I have a different idea. In the end we may both be right. But my perspective:

I have one of those old "piano roll" recordings of Rachmaninov playing his own music. For very obvious reasons this is just a matter of the right hammer hitting strings at the right velocity, something telling the pedal go go down at point X and come back up at point Y.

Obviously we don't here Rachmaninov's total sound, but I find some of the tracks stunning. There is still something unique, and I just like the playing better than that of anyone else's, for those tracks.

I don't know how they calibrated the piano that the roll was re-played on. Someone just must have done a fantastic job.

But if you think of playing a solid C major chord, complete with the octave (C E G C), attempting to play it loud but not in an ugly way, you can see how impossible it is to predict the exact velocity by doing it on a really good keyboards, recording it over and over and then "reading" out the velocities in a program.

If you do it 100 time the read-out will never be exactly the same, but you will see a tendency, and the result might surprise you. It certainly surprised me.
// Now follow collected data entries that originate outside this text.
HfRu(110) (Pm$\bar{3}$m) deposited on HgCdO$_2$(100) (C2/m)
functional: ML-r²SCAN+rVV10 with HSE06 band edges
remark: this method failed a lab check
φ$_{Bp}$: 1.85 eV

Ru$_5$Si$_3$(010) (Pbam) deposited on HgCdO$_2$(11$\bar{1}$) (C2/m)
functional: ML-r²SCAN+rVV10 with HSE06 band edges
remark: this method failed a lab check
φ$_{Bp}$: 1.86 eV

WSi$_2$(001) (I4/mmm) deposited on Ca$_3$SnO(110) (Pm$\bar{3}$m)
functional: ML-r²SCAN+rVV10 with HSE06 band edges
remark: this method failed a lab check
φ$_{Bp}$: -0.40 eV

Fd-3m ScNi2(100) on I4mm Pb2ZrTiO6(100) [perovskite (110)]
functional: ML-r²SCAN+rVV10 with HSE06 band edges
remark: this method failed a lab check
φ$_{Bp}$: 2.89 eV

Ru(0001) (P6$_3$/mmc) deposited on PbPo(110) (Fm$\bar{3}$m), lattice match 2
functional: ML-r²SCAN+rVV10 with HSE06 band edges
remark: this method failed a lab check
φ$_{Bp}$: 0.51 eV

Ti$_2$C(111) (Fd$\bar{3}$m) deposited on CdCN$_2$(01$\bar{1}$2) (R$\bar{3}$m)
functional: ML-r²SCAN+rVV10 with HSE06 band edges
remark: this method failed a lab check
φ$_{Bp}$: 2.11 eV

P6/mmm VB2(10-11) on Pmc21 InGaN2(100) [wurtzite (11-20)]
functional: ML-r²SCAN+rVV10 with HSE06 band edges
remark: this method failed a lab check
φ$_{Bp}$: 1.90 eV

Cmcm ZrSi(001) on Cc BiScO3(010)
functional: ML-r²SCAN+rVV10 with HSE06 band edges
remark: this method failed a lab check
φ$_{Bp}$: 3.07 eV

IrO$_2$(100) (P4$_2$/mnm) deposited on Ca$_2$GeO$_4$(100) (Pnma)
functional: ML-r²SCAN+rVV10 with HSE06 band edges
remark: this method failed a lab check
φ$_{Bp}$: 2.47 eV

LaGa$_2$(10$\bar{1}$1) (P6/mmm) deposited on InN(10$\bar{1}$0) (P6$_3$mc)
functional: ML-r²SCAN+rVV10 with HSE06 band edges
remark: this method failed a lab check
φ$_{Bp}$: 1.47 eV

Pnma PtGe(101) on F-43m AlSb(100), fit 2
functional: ML-r²SCAN+rVV10 with HSE06 band edges
remark: this method failed a lab check
φ$_{Bp}$: 0.46 eV

Ni$_3$N(0001) (P6$_3$22) deposited on SrIn$_2$O$_4$(001) (Pnma)
functional: ML-r²SCAN+rVV10 with HSE06 band edges
remark: this method failed a lab check
φ$_{Bp}$: 3.06 eV

La(0001) (P6$_3$/mmc) deposited on SrSb$_2$O$_6$(11$\bar{2}$0) (P$\bar{3}$1m), lattice match 2
functional: ML-r²SCAN+rVV10 with HSE06 band edges
remark: this method failed a lab check
φ$_{Bp}$: 4.56 eV

TiSb$_2$(101) (I4/mcm) deposited on YCrO$_3$(100) (Pnma)
functional: ML-r²SCAN+rVV10 with HSE06 band edges
remark: this method failed a lab check
φ$_{Bp}$: 2.90 eV

C(0001) (P6$_3$/mmc) deposited on Al$_2$O$_3$(0001) (R$\bar{3}$c), lattice match 3
functional: ML-r²SCAN+rVV10 with HSE06 band edges
remark: this method failed a lab check
φ$_{Bp}$: 2.69 eV

NbTe$_2$(20$\bar{1}$) (C2/m) deposited on La$_2$Zr$_2$O$_7$(110) (Fd$\bar{3}$m)
functional: ML-r²SCAN+rVV10 with HSE06 band edges
remark: this method failed a lab check
φ$_{Bp}$: 2.07 eV

TaN(10$\bar{1}$0) (P$\bar{6}$m2) deposited on Rb$_2$Te(110) (Fm$\bar{3}$m)
functional: ML-r²SCAN+rVV10 with HSE06 band edges
remark: this method failed a lab check
φ$_{Bp}$: 1.10 eV

Ni$_2$Si(101) (Pnma) deposited on BaTe(100) (Fm$\bar{3}$m)
functional: ML-r²SCAN+rVV10 with HSE06 band edges
remark: this method failed a lab check
φ$_{Bp}$: 1.45 eV

Fm-3m Yb(110) on R3m InSe(0001)
functional: ML-r²SCAN+rVV10 with HSE06 band edges
remark: this method failed a lab check
φ$_{Bp}$: 0.52 eV

TiAl$_3$(112) (I4/mmm) deposited on TeO$_2$(101) (P4$_1$2$_1$2)
functional: ML-r²SCAN+rVV10 with HSE06 band edges
remark: this method failed a lab check
φ$_{Bp}$: 2.63 eV

Pt(111) (Fm$\bar{3}$m) deposited on NaLuS$_2$(0001) (R$\bar{3}$m)
functional: ML-r²SCAN+rVV10 with HSE06 band edges
remark: this method failed a lab check
φ$_{Bp}$: 0.35 eV

P-6m2 WC(10-10) on Cmc21 K2Se3(010)
functional: ML-r²SCAN+rVV10 with HSE06 band edges
remark: this method failed a lab check
φ$_{Bp}$: 0.89 eV

Ti$_5$Al$_2$C$_3$(0001) (R$\bar{3}$m) deposited on Sr$_3$P$_4$(100) (Fdd2), lattice match 3
functional: ML-r²SCAN+rVV10 with HSE06 band edges
remark: this method failed a lab check
φ$_{Bp}$: 0.85 eV

Fe$_3$O$_4$(100) (Fd$\bar{3}$m) deposited on CsCuO(110) (Cmcm)
functional: ML-r²SCAN+rVV10 with HSE06 band edges
remark: this method failed a lab check
φ$_{Bp}$: 0.96 eV

Ir$_4$Si$_5$(001) (P2$_1$/m) deposited on YInO$_3$(10$\bar{1}$0) (P6$_3$cm)
functional: ML-r²SCAN+rVV10 with HSE06 band edges
remark: this method failed a lab check
φ$_{Bp}$: 3.41 eV

P6/mmm NbAu2(10-10) on P21/c La2SiO5(100)
functional: ML-r²SCAN+rVV10 with HSE06 band edges
remark: this method failed a lab check
φ$_{Bp}$: 4.58 eV

W$_5$Si$_3$(110) (I4/mcm) deposited on HfS$_2$(0001) (P$\bar{3}$m1)
functional: ML-r²SCAN+rVV10 with HSE06 band edges
remark: this method failed a lab check
φ$_{Bp}$: 1.61 eV

Nb(110) (Im$\bar{3}$m) deposited on BeO(10$\bar{1}$0) (P6$_3$mc)
functional: ML-r²SCAN+rVV10 with HSE06 band edges
remark: this method failed a lab check
φ$_{Bp}$: 4.96 eV

Ti$_2$GaC(0001) (P6$_3$/mmc) deposited on SnO$_2$(110) (P4$_2$/mnm)
functional: ML-r²SCAN+rVV10 with HSE06 band edges
remark: this method failed a lab check
φ$_{Bp}$: 3.34 eV

PtSn(10$\bar{1}$0) (P6$_3$/mmc) deposited on Pr$_2$O$_3$(100) (Ia$\bar{3}$)
functional: ML-r²SCAN+rVV10 with HSE06 band edges
remark: this method failed a lab check; 4f levels left out
φ$_{Bp}$: 3.13 eV

K(110) (Im$\bar{3}$m) deposited on InGaSb$_2$(100) (P$\bar{4}$m2) [zincblende (110)]
functional: ML-r²SCAN+rVV10 with HSE06 band edges
remark: this method failed a lab check
φ$_{Bp}$: 0.19 eV

Ni$_3$Sn$_4$(001) (C2/m) deposited on Ag$_2$ZnSiS$_4$(010) (Pc)
functional: ML-r²SCAN+rVV10 with HSE06 band edges
remark: this method failed a lab check
φ$_{Bp}$: 1.59 eV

The same thing happens if you play a rapid scale or passage, there is way more variation in the results for each key pressed than you might thing, and if you level this all off (using some kind of "correction", the result will be so machine-link and so colorless that all humanity disappears.

You can hear the same kind of weirdness happen with acoustic recordings by taking something that sounds absolutely amazing at full speed, then cutting the speed in half. I started doing that years ago with an open reel tape recorder, and strangely I did it with Horowitz. His playing was so far from even it was astounding, but it didn't SOUND that way at full speed.
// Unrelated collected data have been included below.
# Predictions of a model fitted to DFT for known or invented materials (not simulated directly)

[ML-r2SCAN+rVV10 with HSE06 band edges] Cd4OS3 in Pmn21, #31, S antisite on the Cd site, growth conditions most conducive to defect formation (remark: further charges may be stable): defect formation energy E^f for a mid-gap Fermi level = 3.13 eV
[an ML model of the study of a defect (r2SCAN, against HSE06's band edges)] Ag3AsS4 in Pmn21, interstitial Cd (remark: further charges may be stable): ΔHf of the defect at EF = E_VBM + Eg/2 in its most favorable growth limit = 1.95 eV
[ML-r2SCAN with HSE06 band edges] FeS2Tl in C2/m, #12, Mn incorporated on the Fe sublattice, growth conditions most conducive to defect formation (remark: further charges may be stable): defect formation energy E^f for a mid-gap Fermi level = 0.45 eV
[ML-r2SCAN with HSE06 band edges] KNiO9P3 in P-6c2, #188, Ni antisite on the K site, growth conditions most conducive to defect formation (remark: further charges may be stable): defect formation energy E^f for a mid-gap Fermi level = 2.16 eV
[ML-r2SCAN with HSE06 band edges] MgBeSn2P4 in I-4, Li on Mg's site, in the growth that favours it most (remark: further charges may be stable): defect formation energy E^f for a mid-gap Fermi level = 0.60 eV
[ML-r2SCAN with HSE06 band edges] AgGaIn3Li3S20Zn12 in Cc, #9, Li vacancy defect, growth conditions most conducive to defect formation (remark: further charges may be stable): defect formation energy E^f for a mid-gap Fermi level = 0.26 eV
[ML-r2SCAN+rVV10 with HSE06 band edges] Bi2CsMg2Na in P21, #4, Cs vacancy defect, growth conditions most conducive to defect formation (remark: further charges may be stable): defect formation energy E^f for a mid-gap Fermi level = 0.44 eV
[ML-r2SCAN+rVV10 with HSE06 band edges] ordered Sr0.375Ca0.625Te in R-3m, #166, Ca vacancy defect, growth conditions most conducive to defect formation (remark: further charges may be stable): defect formation energy E^f for a mid-gap Fermi level = 0.81 eV
[ML-r2SCAN+rVV10 with HSE06 band edges] AlIn2Sb3 in I-4m2, #119, Mg incorporated on the Al sublattice, growth conditions most conducive to defect formation (remark: further charges may be stable): defect formation energy E^f for a mid-gap Fermi level = 0.12 eV
[an ML model of the study of a defect (r2SCAN, against HSE06's band edges, with one trapped carrier's self-interaction removed)] Ga3O6Y in C2/c, #15, interstitial H atom (remark: further charges may be stable): ΔHf of the defect at EF = E_VBM + Eg/2 in its most favorable growth limit = 0.07 eV
[ML-r2SCAN with HSE06 band edges] C16H13ClO2 in P1, #1, F incorporated on the O sublattice, growth conditions most conducive to defect formation (remark: further charges may be stable): defect formation energy E^f for a mid-gap Fermi level = 1.59 eV
[ML-r2SCAN+rVV10 with HSE06 band edges] CsCu2PS4 in Pmn21, #31, Cu self-interstitial, growth conditions most conducive to defect formation (remark: further charges may be stable): defect formation energy E^f for a mid-gap Fermi level = 1.70 eV
[ML-r2SCAN+rVV10 with HSE06 band edges] Cd4S2SeTe in I-42m, #121, interstitial H atom, growth conditions most conducive to defect formation (remark: further charges may be stable): defect formation energy E^f for a mid-gap Fermi level = 1.24 eV
[ML-r2SCAN+rVV10 with HSE06 band edges] CsS2Tm in R-3m, #166, F incorporated on the S sublattice, growth conditions most conducive to defect formation (remark: further charges may be stable): defect formation energy E^f for a mid-gap Fermi level = -0.31 eV
[an ML model of the study of a defect (r2SCAN, against HSE06's band edges)] zinc-blende boron nitride, Ir incorporated on the B sublattice (remark: further charges may be stable): ΔHf of the defect at EF = E_VBM + Eg/2 in its most favorable growth limit = 7.65 eV
[ML-r2SCAN+rVV10 with HSE06 band edges] ZnMgTe2 in Pmn21, Zn vacancy, in the growth that favours it most (remark: further charges may be stable): defect formation energy E^f for a mid-gap Fermi level = 0.68 eV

So there are all these micro-differences between players, and they add up.

Using Horowitz again, it is pretty much common knowledge that his pianos were "juiced", very edgy, very loud, and that's why some people always hated his sound. But I also know from hearing him loud that he played amazingly quietly (that was a HUGE surprise).

So for him it is kind of like a great tennis player using a very live racket that gives more power, but no one can control.

That's what Jimmy Conners did years ago, when he was the only one who could control the Wilson T2000 steel racket. I tried one and couldn't keep the ball in the court. That's pretty much what other pros said, which is why they didn't use it.

But Connors won for years with that racket.

That's my theory. Same equipment (pianos), but different people can simply do different things with them, and that's enough to explain the difference, even the harshness and the opposite.